A two-stage workflow
I came to a workflow, with which I am quite happy. It has a hard split between the exploratory stage and the product stage of a project.
Starting an analysis, I want to get to first results as quickly as possible. R markdown files are great for this, in which you can take tons of notes about the quality of the data, assumptions tested, relations found, and things that are not yet clear. Creating functions in this stage can be already worthwhile. Functions to do transformations, create specific plots or test for specific relationships. I aim for creating functions that are as generic as is feasible from the start. It is my experience that data is often refreshed or adjusted during a project, even when this was not anticipated at the start of the project. Don’t hardcode names of dataframes and columns, but rather give them as arguments to functions. Optionally with the current names as their default values. These functions can be quickly lifted to the product stage. Functions are only written though, if they facilitate the exploration. If not, I am happy to analyse the data with ordinary R code. Typically, the exploratory stage is wrapped-up by a report in which the major insights and next-steps are described. More often than not, the exploratory stage is the only part of a project as it is concluded to take no further action on the topic researched. The quicker we can get to such a conclusion, the less resources are wasted.

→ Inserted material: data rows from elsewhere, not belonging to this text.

DFT results

1. zinc arsenide ZnAs2 (P2_1/c), Mn substitutional on Zn (Mn_Zn) (site 1 of 2), 1 in every 8 substituted: PBEsol energy of substitution 1.09 eV
2. potassium tantalum bismuth oxide K4Ta3BiO12 (Im-3m), neutral Ne at an interstitial site (Ne_i), 40-atom simulation cell, with respect to the elemental phases: HSE06 (remark: doubtful: it includes the strain energy of another functional's geometry) E_f 3.33 eV
3. W5MoNi2 intermetallic (P-4m2): HSE06 theoretical energy gap 0.00 eV
4. scandium platinum germanide ScPtGe (Pnma), (001)-oriented surface, 11.1 Å thick film: HSE06 workfunction 3.45 eV
5. tin mercury sulfide SnHg3S4 (I-42m), (100)-oriented surface, 9.0 Å thick film: optB88-vdW (remark: doubtful: it includes the strain energy of another functional's geometry) γ_surf 0.75 J/m2
6. TaNbCrRu intermetallic, slab cut parallel to the (110) plane, with a thickness of about 11 Å: PBEsol a-axis length 4.372 angstrom, unit-cell edge length b 6.225 angstrom, average distance from each atom to its closest neighbor 2.593 angstrom, thickness between the outermost atoms 8.804 angstrom
7. lithium strontium phosphide LiSrP (P-6m2), La substitutional on Sr (La_Sr), 1 in every 8 substituted: r2SCAN+rVV10 total magnetic moment per cell 1 Bohr magnetons, max. atomic spin moment ms 0.135 Bohr magnetons
8. Y6RhIn2 intermetallic (P-62m), neutral Y on the In site (Y_In), 27-atom simulation cell, with respect to the elemental phases: HSE06 (remark: doubtful: it includes the strain energy of another functional's geometry) E_f 1.73 eV
9. Au4Ag2CdSn2 intermetallic (Cm): r²SCAN electronic density of states near the Fermi level (within about 0.4 eV) 0.304 states/eV per atom
10. silver gold antimonide AgAu3Sb (C2/c): PBEsol electronic density of states near the Fermi level (within about 0.4 eV) 0.337 states/eV per atom
11. hafnium silicide Hf2Si (I4/mcm), Pb substitutional on Si (Pb_Si), 1 in every 8 substituted: HSEsol electronic density of states near the Fermi level (within about 0.4 eV) 0.300 states/eV per atom
12. HfPt3Pd4 intermetallic (Immm): SevenNet-l3i5 (machine-learned potential) GH 63.07 GPa, E_VRH 171.7 GPa, isotropic Poisson ratio (VRH) 0.361, polycrystalline longitudinal sound velocity 4.335 km s⁻¹, polycrystalline shear wave velocity 2.019 km s⁻¹, θD from the mean sound velocity 268.9 K
13. LaCu4Al8 intermetallic (Immm), neutral vacancy on the Cu sublattice (V_Cu), 26-atom simulation cell, with respect to the elemental phases: r²SCAN E_f 1.08 eV
14. Ca3PClIBr (Pmmm): WC volume per atom 28.8 Å3/atom
15. gold indium bismuth antimonide Au3In3BiSb2 (P3m1), Ga substitutional on Au (Ga_Au) (next to 4 In and 4 Sb), 1 in every 12 substituted: r²SCAN a-axis length 4.598 angstrom, cell parameter along the c axis 12.80 angstrom, mean distance between the dopant and its 8 nearest neighbours 2.996 angstrom, relative change in volume per atom 1.750 %
16. pseudobrookite-type MgTi2O5, Se substitutional on Mg (Se_Mg), 1 in every 6 substituted: HSE06 theoretical widest DOS gap near the Fermi level EF 2.183 eV, theoretical energy separation between the highest filled and lowest empty states 2.137 eV; vs experiment: undoped MgTi2O5 (Cmcm): band gap 3.6 eV (298 K)
17. Ag3NO3Se (R3c), Bi substitutional on Se (Bi_Se), 1 in every 4 substituted: PBEsol energy of substitution 1.10 eV
18. BaIn4Sb2 (C2/m), (010) surface, 7.6 Å film: PBEsol electronic density of states near the Fermi level (within about 0.2 eV) 0.401 states/eV per atom
19. Cu2ZrSSeTe (C2/m), (001) surface, 7.0 Å film: r²SCAN γ_surf 0.39 J/m2
20. Zn5S2SeTe2 (I-4m2): r2SCAN+rVV10 mh* (harmonic average over directions) 0.319 m0
21. silver aluminum telluride AgAlTe2 (P2_1/c): PET-OMat-S (machine-learned potential) bulk modulus B 33 GPa
22. CrAl2 intermetallic (Cmcm), neutral vacancy on the Cr sublattice (V_Cr), 48-atom supercell: r2SCAN+rVV10 electronic density of states near the Fermi level (within about 0.4 eV) 0.336 states/eV per atom, electron spin polarization in an energy window around EF -2.60 %, total magnetic moment per cell 2.791 Bohr magnetons, max. atomic spin moment ms 2.501 Bohr magnetons
23. TiCuSn4 intermetallic (P4/mcc), W substitutional on Ti (W_Ti), 1 in every 4 substituted: r²SCAN energy of substitution 1.03 eV
24. zirconium gallium nitride Zr2GaN (R3m), (11-20)-oriented surface, 8.1 Å thick film: PBEsol theoretical energy gap 0.00 eV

A product, to me, is everything designed to share insights, model predictions, and data with others. Whenever a product gets built, whether its a Shiny app, an export of model productions, or a daily updated report, the product stage is entered. In more ignorant days I used to gradually slide from exploratory stage into product stage. In the worst cases commenting out the parts of code that were not needed for building the product. This got increasingly messy of course, yielding non reproducable results and projects that grinded to a halt. Nowadays, as soon as a product gets built I completely start over. Here the software rigor kicks in. All code written in this part only serves the final product, no explorations or asides allowed. I use R’s package structure, writing functions that work together to create the product, including documentation and unit tests. When functions are used in the exploratory stage, many components of the product are already available at the start of this stage.

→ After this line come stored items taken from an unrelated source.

DFT results

low-density a-InGaZnO<sub>4</sub> (ρ = 5.53 g/cm³), O atom (bonded to 1 Ga and 2 Zn; 2.79 Å from the defect) at an O vacancy holding one H (charge +1; as H on metal; the missing O was bonded to 1 In and 2 Ga; nearest metals Ga at 1.8 Å, Ga at 1.8 Å, In at 2.2 Å, Zn at 3.4 Å and In at 3.4 Å) by r2SCAN (remark: not checked against measurements; a learned potential made the glass; without the cell's charged background, about 0.2 eV higher per unit of positive charge; with the core hole its sign may differ) => initial-state O 1s binding-energy shift (relative to its element's mean in the defect-free film) 0.15 eV, initial-state O 1s binding-energy shift (relative to the same atom without the defect) 0.26 eV
gaseous Ni(PMe3)⁻, doublet, in loosely held pieces, anion of: (trimethylphosphine)nickel by ωB97X-D3(BJ) => zero-point energy 3.096 eV
gaseous TeOCl2, name: dichlorooxotellurium by ωB97M-V without VV10//ωB97X-D3(BJ) (remark: not checked against measurements) => mean static electronic polarizability 10.5 Å³
loss of one H atom from adsorbed CH<sub>3</sub>CH<sub>2</sub>CH<sub>3</sub> to the Co(0001) surface, leaving CH<sub>3</sub>CH<sub>2</sub>CH<sub>2</sub>* and H* by optB88-vdW//rev-vdW-DF2 (remark: not checked against measurements) => reaction energy (each species adsorbed separately) 0.16 eV
an O vacancy with added NH near the interface of amorphous SiO2 on amorphous InGaZnO4, 6.4 Å into the amorphous InGaZnO4 from interface 1 by HSE06 (remark: one site in one model; a nearby site is lower; a lower state of another sort isn't counted; a lower structure may be missing; the passivant doesn't stay bonded at the defect; includes a wider rearrangement of the stack; an unsure charge correction; not checked against measurements) => passivation reaction energy (negative if exothermic) exchanging atoms with N2 molecules and H2 molecules (Fermi level at mid-gap of amorphous InGaZnO4) -0.14 eV, passivation reaction energy (negative if exothermic) from NH3, releasing H2 (Fermi level at mid-gap of amorphous InGaZnO4) 0.97 eV
CuAu-ordered Ga<sub>0.5</sub>Al<sub>0.5</sub>As (P-4m2), N interstitial defect (N<sub>i</sub>), chemically ordered alloy by r2SCAN with HSE06 band edges (remark: a lower state may be missing) => highest stable charge 1 e, lowest stable charge -1 e
Si<sub>0.5</sub>Ge<sub>0.5</sub>(001) 2×1, H-covered, strained to Si, −2.0%, reaction Si3H8(g) + H* → SiH3* + Si2H6(g) (exchange with a surface group; the molecule's Si atom gives one of its own H atoms to the leaving group, and takes the surface's) at a surface Si atom, in-plane supercell area 2.36 nm² by RPBE//r2SCAN+rVV10 (remark: not checked against measurements; one random arrangement of the alloy) => adsorption energy before reaction (negative if bound) 0.44 eV, reaction energy (from the separated reactants to the separated products) -0.08 eV, reaction energy (from the separated reactants to the adsorbed products, before desorption) 0.16 eV, desorption energy of the gaseous product -0.23 eV
vacancy-compensated Gd-doped Pca2₁ HfO<sub>2</sub>, Gd on 6.25% of cation sites and vacancies on 1.56% of O sites, (001) film with ε<sub>xx</sub> = ε<sub>yy</sub> = -2% in the film plane, one quasirandom Hf<sub>30</sub>Gd<sub>2</sub>O<sub>63</sub> supercell, monodomain, index 1 for the long axis, index 3 for the polarization direction relative to fluorite by LDA (remark: not checked against measurements) => piezoelectric constant e33 -1.04 C/m², piezoelectric constant e31 -0.56 C/m², piezoelectric constant e32 -1.47 C/m², piezoelectric constant e15 0.06 C/m², piezoelectric constant e24 0.83 C/m²
reaction HCl* + O* → OH* + Cl* on Si-terminated MnP-type RhSi(011) (axes b < a < c) by harmonic transition-state theory on r2SCAN+rVV10//rev-vdW-DF2 (remark: the same calculation in rev-vdW-DF2 missed its lab check on barriers) => log10 of the forward rate constant in s⁻¹ (200 °C, per site at unit coverages) 12.4, log10 of the forward rate constant in s⁻¹ (300 °C, per site at unit coverages) 12.5, log10 of the forward rate constant in s⁻¹ (400 °C, per site at unit coverages) 12.6, log10 of the backward rate constant in s⁻¹ (300 °C, per site at unit coverages) -8.8
amorphous In-Zn-O with In:Zn = 1:3, Zn atom (bonded to 4 O; 3.45 Å from the defect) at interstitial H (charge -1; as a hydroxyl; nearest metals Zn at 2.3 Å, Zn at 2.3 Å, Zn at 2.4 Å, Zn at 2.5 Å and Zn at 2.7 Å) by HSE06 on r2SCAN geometries (remark: such values missed their lab check; a learned potential made the glass; it may ionize in a larger cell; metals trap two of the electrons, and in HSE06 such forms are almost never as stable as charge +1; includes a lasting rearrangement of the glass) => quadrupole coupling C_Q of ⁶⁷Zn 16.2 MHz
amorphous In-Ga-Zn-O (In:Ga:Zn = 5:1:6), Zn atom (bonded to 4 O; 3.24 Å from the defect) at an O vacancy holding one H (charge +1; as H on metal; the missing O was bonded to 1 In, 1 Ga and 1 Zn; nearest metals Ga at 1.8 Å, In at 2.0 Å, Zn at 2.8 Å, In at 3.4 Å and Zn at 3.7 Å) by HSE06 on r2SCAN geometries (remark: such values missed their lab check; a learned potential made the glass) => quadrupole coupling C_Q of ⁶⁷Zn -18.1 MHz
hexagonal GePdSc (P-62m), structure optimized with r2SCAN by HSE06 + Boltzmann transport with a constant relaxation time (remark: the same calculation in r2SCAN missed its lab check on Hall coefficients for a constant mean free path) => ordinary weak-field Hall coefficient at 295 K (negative if electron-like) (field along a) 1.20 ×10⁻¹⁰ m³/C, ordinary weak-field Hall coefficient at 295 K (negative if electron-like) (field along c) 1.72 ×10⁻¹⁰ m³/C, ordinary weak-field Hall coefficient at 295 K (negative if electron-like) (averaged over directions) 1.37 ×10⁻¹⁰ m³/C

When during product stage it becomes evident that further research is needed, switch back to the exploratory code base. I think it is crucial to be very strict about this. No mess in the product repository! The product directory only contains the code needed for the product to work. When new insight requires the product to change, maybe updating a model or add an extra tab to a dashboard, adjust the product. Again only code necessary for the product to function allowed. Legacy code no longer needed should be removed, not be commented out. This workflow prevents a large set of scripts with a great number of models, many exported data sets, several versions of a Shiny app etc. The product repository always contains the latest version and nothing more.
I hope these hard-learned lessons might be to some value for some of you. I am very curious what others designed as their system. Please share it in the comments of this blog, on Twitter, or in you own blog and notify me.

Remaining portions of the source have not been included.